The settlement between Ukraine and Russia’s state-owned gas monopoly, Gazprom, is intolerable because Ukraine’s energy future has been placed in the hands of RosUkrEnergo, a criminal canker on the body of our state gas corporation. RosUkrEnergo was established in the last months of the regime of our former ruler, Leonid Kuchma. Yet it miraculously gained control of all of Ukraine’s gas imports from Central Asia. Under the deal agreed this week, it retains that control.

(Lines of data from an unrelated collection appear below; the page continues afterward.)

DFT results

Crystal, Space group, Functional, Remark, Energy of mixing from La2TiN2S2 and La2TiN2Te2 in the I4/mmm structure [meV/atom]
TiLa2N2TeS, "I4mm, #107", OFR2, doubtful: it includes the strain energy of another functional's geometry, 8.982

SiSe [Cmc2₁, orthorhombic] / DFT (LDA) / volume: 22.8 Å³/atom
BeSnPb₂Te₄ [C2/m, monoclinic] / DFT-HSE06 / calculated band gap: 0.00 eV
Al₃Cu₂CoTiScLi [Pm, monoclinic] / PET-OMat-S (machine-learned potential) / lowest optical phonon at the zone centre (negative if imaginary): 124.4 cm⁻¹
Cu₂Mo₅ [C2/m, monoclinic] / DFT-HSE06 / calculated band gap: 0.00 eV
CuNi₄Ta₃ [Pmmm, orthorhombic] / DFT-r2SCAN / volume: 13.3 Å³/atom
Zn₄MgSSe₄ [R3m, rhombohedral], -1.5% biaxial strain in the (10-10) plane / MACE-MPA-0 (machine-learned potential) / volume: 23.3 Å³/atom
InCd₂SbO₆ [R3, rhombohedral], +0.75% uniaxial strain along [0001] / MACE-MPA-0 (machine-learned potential) / energy relative to the unstrained cell: 0.288 meV/atom / uniaxial stress, positive in tension: 0.951 GPa
In₃BP₃As [Amm2, orthorhombic] / DFT-HSE06 / calculated band gap: 0.41 eV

As one who worked in the gas industry before entering politics, I know that the gas trade in the countries of the former Soviet Union is riddled with corruption. During my premiership, my government sought to investigate RosUkrEnergo – to discover who precisely its owners are, how it gained a virtual monopoly on the import of Central Asian gas, and where its profits go. Now that I am not in government, that investigation has been shelved. Ukraine’s energy needs, and thus the certainty of energy supplies across Europe, will never be secure as long as gas transit is in the hands of secretive companies with unknown owners.